The land deal is a blow to the Sioux and other protesters who claim the pipeline would damage ancient burial sites and pose an environmental risk to the tribe's water supply. Federal oil pipeline regulators do not have authority over private land and cannot block construction on it.

North Dakota's Forum News Service was first reported the sale on Friday.

Dakota Access is controlled by Energy Transfer Partners LP, which did not immediately respond to requests for comment.

When fully connected to existing lines, the 1,100-mile (1,770 km) Dakota Access pipeline would be the first to carry crude oil from the Bakken shale, a vast oil formation in North Dakota, Montana and parts of Canada, directly to the U.S. Gulf.

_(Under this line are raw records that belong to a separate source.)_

[GAM] NbAu4Ag in P4/mmm: computed energy band gap = 0.00 eV
[WC] AuHf3 in P4/mmm, No. 123 (remark: doubtful: it includes the strain energy of another functional's geometry): heat of formation = -0.32 eV atom⁻¹
[PBEsol+D3] Br2Cd, nanosheet: E_vac − E_VBM = 7.34 eV
[DFT-HSE06] MoSi2-type Ti2Zn: density of states N(E) averaged over approximately EF ± 0.4 eV = 0.545 states/eV per atom
[DFT-PBEsol] SnTe2Zn in P-3m1, No. 164, superlattice period 3 + 3: heat of formation = -0.21 eV atom⁻¹
[DFT-PBEsol] Sc4CoZnAl2 in R-3m: density of states N(E) averaged over approximately EF ± 0.4 eV = 0.588 states/eV per atom, spin polarisation in the vicinity of the Fermi level = 10.07 %, largest atomic spin magnetic moment = 0.863 μB
[rigid-ion Morse (force field)] ordered Ba0.5Sr0.5O in P-6m2, No. 187, superlattice period 1 + 1: G_VRH = 30.95 GPa, aggregate Young's modulus Y (VRH) = 79.84 GPa, isotropic Poisson ratio (VRH) = 0.290, speed of sound (longitudinal, polycrystalline) = 4.307 km s⁻¹, transverse acoustic velocity vT in polycrystalline form = 2.344 km s⁻¹, elastic Debye temperature θD = 292.1 K
[DFT-r2SCAN] Zn3Ir3Co2 in Pmmm, 1 + 1 superlattice: density of states N(E) averaged over approximately EF ± 0.4 eV = 0.763 states/eV per atom, spin polarisation in the vicinity of the Fermi level = -44.86 %, largest atomic spin magnetic moment = 2.171 μB
[PBEsol+DMFT] Co2GaMo in I4/mmm, No. 139: computed energy band gap = 0.00 eV
[DFT-HSE06] ordered Sr0.5Ca0.5GeO3 in P4/mmm, No. 123, superlattice period 1 + 1: ρ_calc = 5.746 g cm⁻³, nearest-neighbor distance averaged over all atoms = 2.036 Å, unit cell dimension a = 5.325 Å, lattice parameter c = 3.760 Å, Ca–neighbour distance averaged over the 12 closest atoms = 2.649 Å, Sr–neighbour distance averaged over the 12 closest atoms = 2.674 Å
[rev-vdW-DF2] HfS4Sn in C2/m, No. 12: computed energy band gap = 0.00 eV
[MACE-MPA-0 (machine-learned potential)] Pt3PdCoNiSi3Ge3 in P1, 2 + 2 superlattice: heat of formation = -0.39 eV atom⁻¹
[DFT-r2SCAN] LuN4Ta2Y in P-6m2, No. 187, superlattice period 2 + 2: heat of formation = -1.71 eV atom⁻¹
[DFT-HSE06] N2Sc3Y3Zn2 in R-3m, No. 166, superlattice period 1 + 1 (remark: doubtful: it includes the strain energy of another functional's geometry): heat of formation = -0.95 eV atom⁻¹
[PET-OMat-S (machine-learned potential)] Co2Si2Ti in I4/mmm, No. 139: bulk modulus B = 174 GPa
[rSCAN] ordered LiAuSe0.5S0.5 in Amm2, No. 38, superlattice period 1 + 1: hole effective mass (harmonic mean over directions) = 0.491 m₀
[DFT (LDA)] FeNbV in Pmmn, No. 59, superlattice period 2 + 2: bulk modulus B = 236 GPa
[PET-OMAD-S (machine-learned potential)] ordered CdSi0.5Ge0.5N2 in I-4, No. 82, superlattice period 1 + 1: bulk modulus B = 167 GPa
[PET-OMat-S (machine-learned potential)] CdCsS3Sc in Cmcm, No. 63: heat of formation = -1.32 eV atom⁻¹
[SevenNet-l3i5 (machine-learned potential)] AgAsCuO2PTh2 in Pmm2, No. 25, superlattice period 1 + 1: atomic volume = 17.3 A^3/atom
[DFT-r2SCAN] CuSiZr in Pnma, No. 62: atomic volume = 15.4 A^3/atom
[DFT-r2SCAN] ordered K0.5Rb0.5GdSeS in Pm, No. 6, superlattice period 2 + 2 (remark: doubtful: it includes the strain energy of another functional's geometry): heat of formation = -2.05 eV atom⁻¹
[GW (G₀W₀@PBEsol)] ordered Mg0.75Zn0.25Se0.5S0.5 in Pm, No. 6, superlattice period 2 + 2: median ħω of optical transitions = 7.752 eV
[HSE06+D3] Br2Cl2Zr in P2/c, No. 13: atomic volume = 32.5 A^3/atom
[vdW-DF-cx] AuPdSn8 in C222, No. 21, superlattice period 1 + 1 (remark: doubtful: it includes the strain energy of another functional's geometry): heat of formation = -0.17 eV atom⁻¹
[PET-OMat-S (machine-learned potential)] CoCrCuIn in P4/nmm, No. 129, superlattice period 1 + 1: atomic volume = 14.0 A^3/atom
[DFT-r2SCAN] Hf3Nb3Si2 in R32, No. 155, superlattice period 1 + 1: ρ_calc = 10.13 g cm⁻³, nearest-neighbor distance averaged over all atoms = 2.678 Å, unit cell dimension a = 7.383 Å, lattice parameter c = 9.063 Å, Nb–neighbour distance averaged over the 14 closest atoms = 3.029 Å, Hf–neighbour distance averaged over the 14 closest atoms = 3.043 Å
[PET-OMAD-S (machine-learned potential)] Cd2Mg4S2SeTe3 in Cm, No. 8: heat of formation = -0.86 eV atom⁻¹
[DFT-HSE06] BaSe2Sr2Te in Cc, No. 9: atomic volume = 35.0 A^3/atom
[r2SCAN+SOC] AlRe2V2W in Imm2, No. 44, superlattice period 1 + 1: atomic volume = 14.8 A^3/atom
[MS-PBEl] Co2TaTi in P4/mmm, No. 123, superlattice period 1 + 1 (remark: doubtful): heat of formation = -0.39 eV atom⁻¹
[DFT-PBEsol] In2Rh in P4/mmm, No. 123: atomic volume = 20.8 A^3/atom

According to a deed filed with officials in Morton County, North Dakota, David and Brenda Meyer sold 20 parcels of land totaling more than 6,000 acres to Dakota Access LLC this week. The price was not disclosed, Forum said.

The land includes a plot along the pipeline route where protesters and the company have clashed in recent weeks. Protesters claim the land contains burial grounds.

The Meyers had already signed easements for the pipeline. The sale gives Dakota Access effective control of one of the more controversial parts of the route.

The Meyers had paid the federal government for cattle grazing rights on a plot of land currently occupied by the Sioux and other pipeline protesters, Forum said.

The U.S. Justice Department and other federal agencies intervened to delay construction on the pipeline earlier this month in what industry and labor representatives called an "unprecedented" move after a judge blocked a lawsuit from the Sioux to halt the project.